3.Non-Solicitation. Holder covenants and agrees with the Company that Optionee will not, for any reason, directly or indirectly, for any Person, through the period ending on the second (2nd) annual anniversary of the last day of Optionee’s employment with the Company attempt to employ, divert away an employee, or enter into any contractual or employment arrangement with any employee or former employee, of the Company or its Subsidiaries, unless such employee or former employee has not been employed by the Company or its Subsidiaries for a period in excess of one (1) year. This Section 3 shall not apply to former employees that were terminated by the Company.
4.Consent to Injunction. Holder acknowledges that any breach of a covenant contained in this Appendix A will result in irreparable injury to the Company or its Subsidiaries and that the Company’s or its Subsidiaries’ remedy at law for such a breach may be inadequate and will be extremely difficult to calculate or determine. Accordingly, Optionee agrees and consents that upon any such breach, the Company or its Subsidiaries shall, in addition to all other remedies available at law and
in equity, be entitled to (a) both preliminary and permanent injunctions to prevent or halt any such breach or threatened breach and (b) recover the cost of such attorney’s fees as the Company or its Subsidiaries may incur to enforce it rights hereunder if the Company is a prevailing party in such litigation. Further, Optionee agrees that in the event of any breach hereunder, the Company or its Subsidiaries shall have the right to seek restraining orders and/or injunctions.

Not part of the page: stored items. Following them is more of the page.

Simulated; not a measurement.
{"formula": "LaAg2BiO2Se2", "space_group": "P4mm", "property": "second-order optical susceptibility", "method": {"name": "r²SCAN perturbation theory to third order, for the electrons at low frequency with the ions held", "program": "The DFT code, with our own scripts for the figures over directions", "known_error": "In our tests on CdTe, ZnGeP₂, GaAs and ZnO, whose gaps in r²SCAN are under 1.5 eV, the largest entries were 1.2, 1.2, 1.35 and 3.2 times those measured with infrared light (ZnO's by Zu et al., arXiv:2304.14532), and a smaller entry was far rougher."}, "notes": ["The response has local fields but no excitons, and keeps r²SCAN's own gap, which is about 0.8 eV on its k-mesh, though a mesh can miss the band edges.", "d is half of χ⁽²⁾, in Voigt's notation with x, y and z along a, b and c. Symmetry, and Kleinman's at low frequency, gives the entries that aren't listed, and all change sign in the inverted crystal.", "A powder's d is Kurtz and Perry's root mean square over orientations, which ignores phase matching. The largest d is a size, without its sign.", "Where a cation has a lone pair, as Pb, Bi and Sn can, r²SCAN can greatly overstate the polar distortion, as it did in PbTiO₃ and Sn₂P₂S₆.", "The tests that give the known error had no compound of Bi.", "The values leave out spin–orbit coupling.", "The remaining notes are on the crystal's structure and ground state.", "The ground state's two gaps alone don't show whether spin–orbit coupling has inverted the bands.", "r²SCAN puts Cu's and Ag's filled d levels too high, so such a compound's gap is typically 0.6 to 1.1 eV too narrow, and can close.", "With spin–orbit coupling a gap in r²SCAN is usually too narrow, unless the bands are inverted, so it needn't be nearer the real one than the gap without."], "caution": "Some of these results are doubtful; see the notes after them.", "structure": {"cell": {"a": 4.066, "c": 9.49}, "sites": [["Ag", "2c", 0.5, 0, 0], ["La", "1a", 0, 0, 0.3693], ["Bi", "1b", 0.5, 0.5, 0.6255], ["O", "2c", 0.5, 0, 0.5044], ["Se", "1a", 0, 0, 0.8064], ["Se", "1b", 0.5, 0.5, 0.204]], "relaxed_in": "r²SCAN", "starting_structure": "a calculated one from the Open Quantum Materials Database"}, "values": {"powder_d_pm_per_V": 108, "largest_d_with_pump_and_harmonic_polarised_alike_pm_per_V": 127, "light_polarised_for_that_d": "at θ = 56° from z, at any φ", "d_pm_per_V": {"d31": 112, "d33": -17.5}, "refractive_indices_for_light_polarised": {"across c": 3.06, "along c": 2.866}, "miller_ratio_pm_per_V": 0.213}, "ground_state": {"method": "r²SCAN", "program": "dft", "energy_above_hull_meV_per_atom": 11, "magnetic_order": "none"}, "notes_on_the_results": {"notes": ["Miller's ratio is the powder's d over the cube of the mean linear susceptibility. The run bounds its own numerical error at 0.01 pm/V in an entry of d.", "A polar vibration, at 17 cm⁻¹, is too near zero to tell whether the crystal would distort.", "The remaining notes are on the crystal's structure and ground state.", "In a separate calculation of its elastic constants at 0 K, a strain lowered the structure's energy, so it came out mechanically unstable. These values are for it undistorted."]}, "run_times": {"this_property": ["r²SCAN DFPT Raman tensors and χ⁽²⁾ with their ground state (8 atoms, 108 k-points, 1,014-point k-mesh for the density and further k-points of its own for the field's response): 5.1 min on 16 vCPUs (AMD EPYC)."]}}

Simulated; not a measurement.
{"formula": "La2Pt6SnSi", "space_group": "Pmmn", "property": "plasma frequency and Fermi velocity", "method": {"name": "r²SCAN", "program": "The DFT code and BoltzTraP2 26.3.1", "known_error": "In our tests on 28 metals, its plasma frequencies missed the measured ones by 13% in the median and were mostly too high, most of all in the magnets Fe and FeSn, at 1.7 and 2.6 times the measured."}, "notes": ["BoltzTraP2 interpolated the bands from 1536 irreducible k-points. The sums over the Fermi surface are at 300 K, without spin–orbit coupling. The plasma frequency is Drude's, unscreened. All electrons are taken to have one mean free path λ, which isn't calculated. Correlations that make electrons heavier are left out."], "structure": {"origin_choice": 2, "cell": {"a": 5.585, "b": 8.699, "c": 8.588}, "sites": [["La", "4e", 0.25, 0.0027, 0.2297], ["Pt", "4e", 0.25, 0.5025, 0.6034], ["Pt", "4f", 0.0016, 0.25, 0.5], ["Pt", "4f", 0.5075, 0.25, 0.0353], ["Sn", "2a", 0.25, 0.25, 0.7799], ["Si", "2b", 0.25, 0.75, 0.7361]], "relaxed_in": "r²SCAN", "starting_structure": "a calculated one from the Alexandria database"}, "values": {"plasma_frequency_eV": 3.65, "rms_fermi_velocity_1e5_m_per_s": 4.55, "resistivity_times_mean_free_path_1e-16_ohm_m2": 18.5, "lowest_plasma_frequency_eV": 3.2, "highest_plasma_frequency_eV": 4.09, "resistivity_times_mean_free_path_along_best_axis_1e-16_ohm_m2": 15.4, "resistivity_times_mean_free_path_along_worst_axis_1e-16_ohm_m2": 21.8}, "ground_state": {"method": "r²SCAN", "program": "dft", "energy_above_hull_meV_per_atom": 57, "magnetic_order": "none"}, "notes_on_the_results": {"notes": ["The plasma frequency is 4.09 eV along c, 3.59 along a and 3.20 along b, with a root mean square of 3.65. On their own k-mesh, these sums have 0.51 states per eV and atom at the Fermi level.", "The resistivity times λ is 15.4 × 10⁻¹⁶ Ω m² along c, 19.4 along a and 21.8 along b, with a harmonic mean of 18.5."]}, "run_times": {"this_property": ["r²SCAN single point with band energies, 11 runs (20 atoms, 120 k-points): from 35 s (bands at 100 k-points) to 2.2 min (bands at 512 k-points) on 16 vCPUs (Intel Xeon), summing to 16 min.", "BoltzTraP2, band interpolation and Boltzmann transport, 5 runs (20 atoms): from 4 s (9 bands, 48 irreducible k-points) to 19 s (12 bands, 1,536 irreducible k-points) on 4 vCPUs (AMD EPYC), summing to 42 s.", "Together these used 4.4 vCPU-hours."]}}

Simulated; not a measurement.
{"formula": "La2As4O9", "space_group": "P-1", "property": "Bader charges", "method": {"name": "r²SCAN, with Bader's analysis of the density", "program": "our DFT code", "known_error": "In our tests on over 100 crystals, our DFT code's and VASP's mean charges of an element differed by 0.01 e in the median, and by about 0.3 e at most, in perchlorates, where our DFT code's match a calculation with all the electrons."}, "notes": ["Sites are numbered by element in the order of the structure's list, and are given only where an element's atoms differ by 0.05 e or more.", "A Bader charge is not an oxidation state: in a salt it's usually smaller, and in an alloy it also counts how the atoms share the space.", "Our own script averages the atoms' charges, and gives any maximum of the density on a bond between two like atoms of a non-metal or metalloid to those atoms.", "The remaining notes are on the crystal's structure and ground state.", "The gap in r²SCAN is typically 20 to 30% too narrow, by our tests."], "caution": "The crystal's structure or ground state is in some doubt; see the notes after the results.", "structure": {"cell": {"a": 7.022, "b": 7.819, "c": 9.796, "alpha": 96.16, "beta": 104.29, "gamma": 104.54}, "sites": [["La", "2i", 0.2165, 0.0326, 0.4014], ["La", "2i", 0.2465, 0.557, 0.3801], ["As", "2i", 0.1723, 0.2794, 0.0606], ["As", "2i", 0.2548, 0.4228, 0.7125], ["As", "2i", 0.3083, 0.8464, 0.7041], ["As", "2i", 0.3177, 0.7373, 0.0811], ["O", "2i", 0.0104, 0.279, 0.6725], ["O", "2i", 0.1028, 0.8073, -0.0117], ["O", "2i", 0.1273, 0.9484, 0.6279], ["O", "2i", 0.1456, 0.6038, 0.6434], ["O", "2i", 0.1816, 0.5162, 0.1109], ["O", "2i", 0.2227, 0.253, 0.2385], ["O", "2i", 0.3424, 0.369, 0.5624], ["O", "2i", 0.3569, 0.8329, 0.2565], ["O", "2i", 0.4087, 0.8344, 0.5539]], "relaxed_in": "r²SCAN", "starting_structure": "a guess, made by putting other elements into another crystal's structure, and relaxing or resizing it with learned potentials"}, "values": {"mean_charges_e": {"La": 2.26, "As": 1.76, "O": -1.28}, "charges_of_unlike_sites_e": {"As1": 1.78, "As2": 1.72, "As3": 1.76, "As4": 1.77, "O1": -1.28, "O2": -1.24, "O3": -1.29, "O4": -1.26, "O5": -1.26, "O6": -1.3, "O7": -1.32, "O8": -1.28, "O9": -1.31}, "mean_basin_volumes_Å3": {"La": 18.1, "As": 19.5, "O": 14.8}}, "ground_state": {"method": "r²SCAN", "program": "our DFT code", "energy_above_hull_meV_per_atom": 4, "magnetic_order": "none"}, "notes_on_the_results": {"notes": ["The remaining notes are on the crystal's structure and ground state.", "Learned potentials relaxed some other structures of this formula and put them higher, and DFT didn't calculate them, so one may still be lower."]}, "run_times": {"this_property": ["Our DFT code, r²SCAN single point with Bader charges (30 atoms, 96 k-points): 40 s on 16 vCPUs (AMD EPYC)."]}}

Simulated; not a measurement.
{"formula": "Zr5Mn", "space_group": "C2/m", "property": "plasma frequency and Fermi velocity", "method": {"name": "r²SCAN", "program": "The DFT code and BoltzTraP2 26.3.1", "known_error": "In our tests on 28 metals, its plasma frequencies missed the measured ones by 13% in the median and were mostly too high, most of all in the magnets Fe and FeSn, at 1.7 and 2.6 times the measured."}, "notes": ["BoltzTraP2 interpolated the bands from 1171 irreducible k-points. The sums over the Fermi surface are at 300 K, without spin–orbit coupling. The plasma frequency is Drude's, unscreened. All electrons are taken to have one mean free path λ, which isn't calculated. Correlations that make electrons heavier are left out.", "These are the figures of the magnetic order that is given, and can change much with that order.", "The remaining notes are on the crystal's structure and ground state.", "r²SCAN can give a metal moments that are too large, or that the real one lacks, and can choose the wrong order."], "values": {"plasma_frequency_eV": 3.74, "rms_fermi_velocity_1e5_m_per_s": 2.97, "resistivity_times_mean_free_path_1e-16_ohm_m2": 11.2, "lowest_plasma_frequency_eV": 3.17, "highest_plasma_frequency_eV": 4.42, "resistivity_times_mean_free_path_along_best_axis_1e-16_ohm_m2": 8.44, "resistivity_times_mean_free_path_along_worst_axis_1e-16_ohm_m2": 14.7, "spin_polarisation_of_current_percent": -5}, "structure": {"cell": {"a": 11.102, "b": 3.466, "c": 7.196, "beta": 109.93}, "sites": [["Zr", "2a", 0, 0, 0], ["Zr", "4i", 0.3294, 0, 0.1824], ["Zr", "4i", 0.3491, 0, 0.6454], ["Mn", "2c", 0, 0, 0.5]], "relaxed_in": "r²SCAN", "starting_structure": "a calculated one from the Alexandria database"}, "ground_state": {"method": "r²SCAN", "program": "dft", "energy_above_hull_meV_per_atom": 119, "magnetic_order": "ferromagnetic"}, "notes_on_the_results": {"notes": ["The plasma frequency is 4.42 eV along b, 3.51 at 18° from [101] and 3.17 at 8° from [10−1], with a root mean square of 3.74.", "The resistivity times λ is 8.44 × 10⁻¹⁶ Ω m² along b, 12.2 at 20° from [101] and 14.7 at 5° from [10−1], with a harmonic mean of 11.2.", "The mean plasma frequency is 2.58 eV for the majority spin and 2.71 eV for the minority spin, which add in squares. In these sums the two spins have 0.56 and 0.76 states per eV and atom, with root-mean-square velocities of 3.14 and 2.83 × 10⁵ m/s. With one relaxation time, the current's spin polarisation is 5%, in favour of the minority spin."]}, "run_times": {"this_property": ["r²SCAN single point with band energies, 6 runs (6 atoms, 800 k-points, spin-polarised): from 11 s (bands at 168 k-points) to 24 s (bands at 431 k-points) on 16 vCPUs, summing to 1.9 min.", "BoltzTraP2, band interpolation and Boltzmann transport, 3 runs (6 atoms, 18 bands): from 5 s (168 irreducible k-points) to 9 s (1,171 irreducible k-points) on 4 vCPUs (Intel Xeon), summing to 19 s.", "Together these used 31 vCPU-minutes."]}}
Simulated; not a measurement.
{"formula": "CrPSe3S", "space_group": "C2/m", "property": "altermagnetism and spin splitting", "method": {"name": "r²SCAN+rVV10", "program": "dft", "known_error": "Its classing of a given order agreed with a second analysis for all 137 antiferromagnets in our tests, so it is as sure as the calculated order and structure."}, "notes": ["The remaining notes are on the crystal's structure and ground state.", "Without a U, the gap in r²SCAN+rVV10 of a compound with moments on an open d shell can be several times too narrow.", "r²SCAN+rVV10 can choose the wrong magnetic order, or give one to a crystal that really has none."], "structure": {"cell": {"a": 11.249, "b": 7.478, "c": 6.41, "beta": 92.38}, "sites": [["Cr", "4g", 0, 0.2486, 0], ["P", "4i", 0.2905, 0, 0.1606], ["Se", "4i", 0.3721, 0, 0.8448], ["Se", "8j", 0.1341, 0.2581, 0.696], ["S", "4i", 0.1052, 0, 0.1846]], "relaxed_in": "r²SCAN+rVV10", "starting_structure": "a calculated one from the Open Quantum Materials Database"}, "values": {"is_altermagnet": false, "largest_spin_moment_within_a_sphere_μB": 2.84}, "ground_state": {"method": "r²SCAN+rVV10", "program": "dft", "energy_above_hull_meV_per_atom": 12, "magnetic_order": "antiferromagnetic"}, "notes_on_the_results": {"notes": ["In the calculated order, spins are parallel out to 5.62 Å, and opposed in all of the Cr–Cr pairs at 6.41 Å and in none at 6.75 Å. The real crystal's pattern can be another.", "It isn't an altermagnet, since a translation takes one spin's atoms to the other's, which makes the two spins' bands the same at every k-point. None of the orders that were searched is one."]}}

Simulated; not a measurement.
{"formula": "LaMgCu4", "space_group": "F-43m", "property": "relaxed structure and formation energy", "method": {"name": "r²SCAN", "program": "dft", "known_error": "On alloys and other crystals with few anions or none in our tests, it missed measured formation enthalpies by 0.05 eV per atom and volumes by 1.5% on average. Its competing phases and elements may have used any of our builds. Put on one zero, their energies agreed within 0.13 meV per atom in nine of ten, but about one magnetic run in fifty ended in another state."}, "notes": ["A learned potential took the relaxation's first steps, and DFT finished it. No distortion of lower symmetry was looked for, except any that an order of spins or orbitals brings, so the crystal may be unstable against one.", "The hull is built from a list of measured and predicted phases of these elements, in the same method. Most of those were relaxed by a learned potential and then loosely by DFT, which in a few left the potential's cell as it was.", "In our tests the cohesive energies of 22 transition metals missed by 0.4 eV per atom on average, and a compound carries its elements' errors in proportion.", "The states at the Fermi level are averaged over about 0.1 eV.", "The formation energy is relative to double hcp La, hcp Mg and fcc Cu.", "Our list of phases has no other structure of this formula, so none was compared."], "structure": {"cell": {"a": 7.338}, "sites": [["La", "4a", 0, 0, 0], ["Mg", "4c", 0.25, 0.25, 0.25], ["Cu", "16e", 0.6221, 0.6221, 0.6221]], "relaxed_in": "r²SCAN", "before_relaxation": {"source": "a calculated one from the Alexandria database", "space_group": "F-43m", "cell": {"a": 7.397}, "sites": [["La", "4a", 0, 0, 0], ["Mg", "4c", 0.25, 0.25, 0.25], ["Cu", "16e", 0.6226, 0.6226, 0.6226]]}}, "values": {"formation_energy_eV_per_atom": -0.15, "energy_above_hull_meV_per_atom": 23, "cohesive_energy_eV_per_atom": 3.69, "band_gap_eV": 0.0, "states_at_fermi_level_per_eV_per_atom": 0.49, "unenhanced_sommerfeld_coefficient_mJ_per_K2_per_mol_of_atoms": 1.16, "density_g_per_cm3": 7.02, "volume_Å3_per_atom": 16.46, "magnetic_order": "none", "dimensions_of_bonding": 3, "is_polar": false, "nearest_neighbours_Å": {"Cu–Cu": 2.53, "Mg–Cu": 3.04, "La–Cu": 3.05}, "neighbours": {"La": "12 Cu at 3.05 Å and 4 Mg at 3.18 Å", "Mg": "12 Cu at 3.04 Å and 4 La at 3.18 Å", "Cu": "6 Cu (3 at 2.53 and 3 at 2.66 Å), 3 Mg at 3.04 Å and 3 La at 3.05 Å [icosahedron]"}, "lowest_mixture_of_other_formulas": [{"formula": "LaMgCu5", "space_group": "Pnma", "share_of_atoms": 0.833, "formation_energy_eV_per_atom": -0.171, "structure_is_from": "Alexandria"}, {"formula": "LaMg2Cu", "space_group": "Cmcm", "share_of_atoms": 0.095, "formation_energy_eV_per_atom": -0.171, "structure_is_from": "OQMD"}, {"formula": "LaCu2", "space_group": "P6/mmm", "share_of_atoms": 0.071, "formation_energy_eV_per_atom": -0.195, "structure_is_from": "the Materials Project"}], "energy_above_that_mixture_meV_per_atom": 23}, "notes_on_the_results": {"notes": ["The relaxed crystal is itself among the listed phases, one built by analogy with a form of NdMgCu₄.", "No lower state came from starting with parallel spins."]}, "run_times": {"relaxation_and_ground_state": ["The learned potential PET-MAD, first guess at the structure, which DFT may not use (6 atoms): 11 s on 4 vCPUs (Intel Xeon).", "r²SCAN single point, 5 runs (6 atoms): from 7 s (5×5×5 k-mesh, spin-polarised) to 9 s (1,024 k-points) on 4 vCPUs (AMD EPYC), summing to 41 s.", "r²SCAN relaxation (6 atoms, 7×7×7 k-mesh, 5 steps): 9 s on 4 vCPUs (AMD EPYC).", "r²SCAN single point with band energies (6 atoms, 432 k-points, bands at 96 k-points): 18 s on 4 vCPUs (AMD EPYC).", "Together these used 5.3 vCPU-minutes."]}}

5.Severability. In the event that the provisions of this Agreement should ever be deemed to exceed the time or geographic limitations permitted by applicable law, then the provisions will be reformed to the maximum time or geographic limitations permitted by applicable law. Every provision of this Agreement is intended to be severable, and, if any term or provision is determined to be illegal, invalid or unenforceable for any reason whatsoever, and cannot be reformed, such illegal, invalid or unenforceable provision shall be deemed severed here from and shall not affect the validity, legality or enforceability of the remainder of this Agreement.
6.Survival. The restrictions and obligations of this Appendix A shall survive any expiration, termination, or cancellation of this Agreement and shall continue to bind Optionee and Optionee’s respective heirs, executors, successors, administrators, representatives and agents.